Following an SEC investigation of the insured broker-dealer for possible violations of federal securities law in connection with alleged late trading and deceptive market timing practices, the insured entered into a settlement with the SEC in which it agreed to pay a $160 million “disgorgement” payment and a $90 million penalty.  The insured’s professional liability insurers denied coverage for the $160 million payment on the basis that the settlement constituted uninsurable disgorgement of ill-gotten gains.

The trial court held that $140 million of the disgorgement payment was not uninsurable disgorgement because it represented the profits of third parties – the insured’s customers – and not those of the insured.  The insurers argued that the SEC order, on its face, did not show that the disgorgement payment represented only the customers’ ill-gotten gains.  While the court agreed that the SEC order did not establish whose ill-gotten gains the disgorgement payment represented, the insured presented evidence showing that $140 million of the $160 million payment was predicated on its clients’ profits.  The insurers did not offer any specific evidence to refute this, and the court therefore granted the insured’s motion for summary judgment dismissing the insurer’s disgorgement defense.

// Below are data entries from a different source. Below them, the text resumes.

{"compound": "Rb2PuSnSe4", "space_group": "P2/m", "method": "r²SCAN+rVV10", "calculated min. direct gap [eV]": 0.35, "calculated E_g^SOC [eV]": 0.17}
{"compound": "Ag4GeO4", "space_group": "P-1", "method": "hybrid DFT (HSE06)", "calculated min. direct gap [eV]": 1.06, "calculated E_g^SOC [eV]": 0.97, "calculated spin-orbit-corrected direct band-gap energy [eV]": 1.04}
{"compound": "Tl3Ho2PuS6", "space_group": "C2/m", "method": "hybrid DFT (HSE06)", "remark": "4f levels left out", "calculated min. direct gap [eV]": 2.55}
{"compound": "PtAuF6", "space_group": "C2/c", "method": "hybrid DFT (HSE06)", "calculated min. direct gap [eV]": 2.00, "calculated E_g^SOC [eV]": 1.99}
{"compound": "Na2TlAg3Br6", "space_group": "C2/m", "method": "hybrid DFT (HSE06)", "calculated min. direct gap [eV]": 3.70, "calculated E_g^SOC [eV]": 3.02, "calculated spin-orbit-corrected direct band-gap energy [eV]": 3.55}
{"compound": "Gd(TeO3)Br", "space_group": "Pnma", "method": "hybrid DFT (HSE06)", "calculated min. direct gap [eV]": 4.97, "calculated E_g^SOC [eV]": 4.87}
{"compound": "K2GdF6", "space_group": "P-62m", "method": "hybrid DFT (HSE06)", "calculated min. direct gap [eV]": 0.65}
{"compound": "Na4Ra3P4", "space_group": "Immm", "method": "hybrid DFT (HSE06)", "calculated min. direct gap [eV]": 1.10, "calculated E_g^SOC [eV]": 0.97, "calculated spin-orbit-corrected direct band-gap energy [eV]": 1.05}
{"compound": "K3PbCu2F9", "space_group": "P-3m1", "method": "hybrid DFT (HSE06)", "calculated min. direct gap [eV]": 2.66}
{"compound": "Ba3Er4O9", "space_group": "R32", "method": "GW (G₀W₀@r²SCAN)", "remark": "4f levels left out", "calculated min. direct gap [eV]": 5.24, "renormalisation factor Z at the valence-band maximum": 0.77, "QP weight at the CBM": 0.84}
{"compound": "LaBi2IO8", "space_group": "Cmmm", "method": "hybrid DFT (HSE06)", "calculated min. direct gap [eV]": 2.44, "calculated E_g^SOC [eV]": 2.05, "calculated spin-orbit-corrected direct band-gap energy [eV]": 2.28}
{"compound": "LiNpTi2O8", "space_group": "C2/m", "method": "hybrid DFT (HSE06)", "calculated min. direct gap [eV]": 2.60, "calculated E_g^SOC [eV]": 2.23, "calculated spin-orbit-corrected direct band-gap energy [eV]": 2.26}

First-principles data

Formula	Symmetry	System	Functional	Remark	Average volume per atom [A^3/atom]	experiment
La3Y2LuSb3Bi3	Cm	-	DFT (PBEsol)	-	32	-
SrIrZn2	R3m	-1.5% biaxial strain in the (0001) plane	DFT (r2SCAN)	-	22	-
Nb3Zn2In	P4/mmm	-	DFT (r2SCAN)	-	17	-
Ni2Ir	P-6m2	-	DFT (r2SCAN)	doubtful	12	-
CaZrSb2	R3m	-	DFT (r2SCAN)	-	29	-
BeCd3Se2Te2	Fmm2	-	MACE-MPA-0 (machine-learned potential)	-	29	-
NaBiTi2O6 (BNT)	Pmm2	-	SevenNet-l3i5 (machine-learned potential)	-	13	-
FeSi-type RuSi	P213	+0.75% biaxial strain in the (001) plane	hybrid DFT (HSE06)	-	13	-
Sb2S3 (diantimony trisulfide)	P2_1/c	+1.6% biaxial strain in the (010) plane	r2SCAN+D3(BJ)	-	27	unstrained Sb2S3 (Pnma): volume = 24.16 Å³/atom (diffraction)
CaCd2O3	P-3m1	-	DFT (PBEsol)	-	13	-
V2CGe	R3m	-	SG4	-	11	-
LaPtSi	I4_1md	-1% biaxial strain in the (001) plane	vdW-DF-cx	-	22	-
Pt2CuAl2	P3m1	-	EAM (force field)	-	15	-
Zn3Sb6Se2S	Cm	-	r2SCAN+D3(BJ)	-	28	-
Zn2Si	Fm-3m	-	PET-MAD-S 1.6 (machine-learned potential)	-	17	-
MgCu2GeSe4	I-42m	-1.5% uniaxial strain along [001]	PET-OMat-S (machine-learned potential)	-	23	-
TiSe3	P21/m	-	HSE06+D3(BJ)	-	20	-
AgPS	Pnma	at 4.5 GPa	hybrid DFT (HSE06)	-	20	-
K2Li2SnTe4	Fmm2	+2.4% biaxial strain in the (001) plane	DFT (PBEsol)	-	32	-
Mg2STe	I-42d	-	PET-MAD-S 1.6 (machine-learned potential)	-	28	-
Mn3FeAg2Al6	I4mm	-	PET-OMat-S (machine-learned potential)	-	14	-
MgTe (magnesium telluride)	F-43m	-	OFR2	-	33	MgTe (P63mc): volume = 32.42 Å³/atom (diffraction)
CdPdAu6	I4/mmm	-	DFT (r2SCAN)	-	17	-
Ta2MoCu6Al3	Cmmm	-	HSEsol+SOC	-	13	-
Sr4SbAs	P4/mmm	-	DFT-LDA	-	35	-
YPtP	P-6m2	-	hybrid DFT (HSE06)	-	19	-
TaAgPtPd	I-4m2	-	HISS	-	16	-
ScSnTe	P4/nmm	+0.5% biaxial strain in the (001) plane	TM	-	25	-
CsLiHfF6	P312	-	DFT (r2SCAN)	-	19	-
HfZr5Al3N3	Cm	-	HSEsol	-	16	-
CaPtCuGe2	I-4m2	-	MS-PBEl	-	18	-
Ba3MgO4	R-3c	-	MACE-MPA-0 (machine-learned potential)	-	20	-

{"compound": "TiIrCuAl₅", "space_group": "No. 156", "method": "PET-OMat-S (machine-learned potential)", "bulk modulus B0 [GPa]": 120}
{"compound": "Al₃In₃Se₂S₄", "space_group": "No. 1", "method": "PET-OMAD-S (machine-learned potential)", "bulk modulus B0 [GPa]": 35}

HfIrCoAl (F-43m) was studied in DFT-r2SCAN, where its net magnetization equals 0.25 Bohr magnetons per atom. Ti3Ru2Ga (P4/mmm) (on the lattice of Ti3Fe2Ga) was studied in DFT-HSE06, where its min. optical phonon freq. at Γ (imag. as negative) equals 129.8 cm^-1. Ba₃Ti₂S₆ (I4/mmm) ((001) plane strained biaxially by -0.5%) was studied in DFT-r2SCAN, where its DOS near EF (about ±0.4 eV) equals 0.534 states/eV per atom, its degree of spin polarisation around EF equals 66.79 % and its maximum atom-resolved spin moment equals 0.589 μB. In2Al2PAs3 (P3m1) (+1.2% biaxial strain in the (10-10) plane) was studied in PET-MAD-S 1.6 (machine-learned potential), where its min. optical phonon freq. at Γ (imag. as negative) equals 44.19 cm^-1.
[PBE+U] monoclinic Mn2GeMoO7 (Cm): magnetic moment = 0.91 μB/atom
[r2SCAN] antifluorite K2O (remark: doubtful): orientationally averaged effective hole mass (harmonic average) = 4.216 mₑ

Calculated properties

orthorhombic Y3Co2 [Pnnm] by r2SCAN => magnetic polarization J 0.062 T, spin polarization at the Fermi level 22 %
triclinic NiAu2(CN)8·8H2O [P-1] by r2SCAN+rVV10 => magnetic polarization J 0.046 T
cubic CuCr2Te4 [Fd-3m] by r2SCAN+rVV10 => magnetic polarization J 0.37 T, spin polarization at the Fermi level 39 %; vs experiment: saturation moment per atom = 0.71 μB (approximate value)
monoclinic Rh6PtSn [C2/m] by r2SCAN => magnetic polarization J 0.11 T, spin polarization at the Fermi level 9 %
KNp2Cl8 [P-1] by r2SCAN+rVV10 => magnetic polarization J 0.29 T, spin polarization at the Fermi level 100 %
trigonal BiScNpO6 [P-31c] by r2SCAN => magnetic polarization J 0.090 T
orthorhombic BiNb4Se8 [Imm2] by r2SCAN => magnetic polarization J 0.022 T, spin polarization at the Fermi level -62 %
tetragonal FeNi12As3 [P4/mmm] by r2SCAN => magnetic polarization J 0.59 T, spin polarization at the Fermi level -35 %
rhombohedral Tl2Cu3AcF12 [R-3m] by r2SCAN => magnetic polarization J 0.17 T, spin polarization at the Fermi level -100 %
trigonal RbZnCrCl6 [P312] by r2SCAN+U+rVV10 => magnetic polarization J 0.14 T
tetragonal ZrFe2B2 [I4/mmm] by r2SCAN => magnetic polarization J 0.86 T, spin polarization at the Fermi level 15 %
tetragonal GdFe2B2 [I4/mmm] by r2SCAN => magnetic polarization J 0.80 T, spin polarization at the Fermi level 28 %
Eu2BN2I [R-3m] by r2SCAN => magnetic polarization J 1.22 T
IrPd4Pt4 [I4/mmm] by r2SCAN => magnetic polarization J 0.34 T, spin polarization at the Fermi level -40 %
Ba2SrAs [R3m] by r2SCAN+rVV10 => magnetic polarization J 0.053 T, spin polarization at the Fermi level 81 %
monoclinic AgPd3F9 [C2/c] by r2SCAN => magnetic polarization J 0.021 T, spin polarization at the Fermi level 47 %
formula & symmetry & theory & formation energy [eV per atom] \\
\hline
Cd$_{14}$O$_{25}$B$_8$ & P1, No. 1 & r²SCAN & -1.8 \\
CoZn$_2$Al$_4$ intermetallic & Cmcm, No. 63 & r²SCAN & -0.2 \\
Calculated properties

We ran r2SCAN on N on O's site in amorphous InGaZnO4 of low density (5.24 g/cm³) (at an O site originally bonded to Ga at 1.81 Å, Ga at 1.85 Å, Zn at 2.01 Å) (remark: a learned potential made the glass; not checked against measurements, and a related check on crystals missed; a single hole may be bound too weakly; one site in one model; may include the glass's own relaxation; includes a lasting rearrangement of the glass) and found that its effective correlation energy U is 0.91 eV.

The court also granted the insured’s motion for summary judgment that the amount constituted “loss” under the policies.  The court held that, under New York law, an insured is barred from obtaining coverage for a settlement paid to a regulatory body only where the regulator’s findings “conclusively link” the disgorgement payment to improperly acquired funds possessed by the insured.  The court reasoned that the policies’ definition of “loss” was broad, and that the SEC order did not “conclusively link” the disgorgement to any improperly acquired funds in the hands of the insured.

The court also held that the policies’ personal profit exclusion did not preclude coverage because, by its plain terms, the exclusion applies only if the loss is based upon a personal profit or advantage actually derived by the insured and the profit itself is unlawful.  Because the insurers could not show that the insured’s profit or gain was in itself unlawful, the court held that the exclusion did not bar coverage.

The court also rejected the insurers’ argument that public policy barred indemnification.  The court held that public policy bars coverage only where the insured acted intentionally and with the intent to harm or injure others, and concluded that the findings in the SEC order did not establish, nor did the insured admit, that the insured had intended to cause harm.

With respect to the prior knowledge exclusion, the court held that the exclusion’s use of the undefined term “officer” in identifying whose knowledge was material for the purposes of the exclusion, created ambiguity that must be construed in the insured’s favor.  It therefore construed “officer” narrowly to include only those persons appointed to officer positions by the board of directors and held that the insurers failed to raise a triable issue regarding whether any officers could reasonably have foreseen a claim based on the market timing and late trading practices.

Finally, the court held that the insurers failed to raise a triable issue of fact regarding the reasonableness of the SEC settlement, as well as several civil settlements.  The court rejected the insurers’ argument that the settlements were unreasonable as a matter of law because the insured blocked the insurers from discovering any information regarding its own evaluation of its exposure based on the attorney-client and work-product privileges, reasoning that the need to determine the reasonableness of settlements does not require waiver of privileges.  Given that the insured had faced $520 million in potential liability when it settled, and because the insurers failed to adduce evidence that the settlement was unreasonable, the court held that the settlements were reasonable under the circumstances.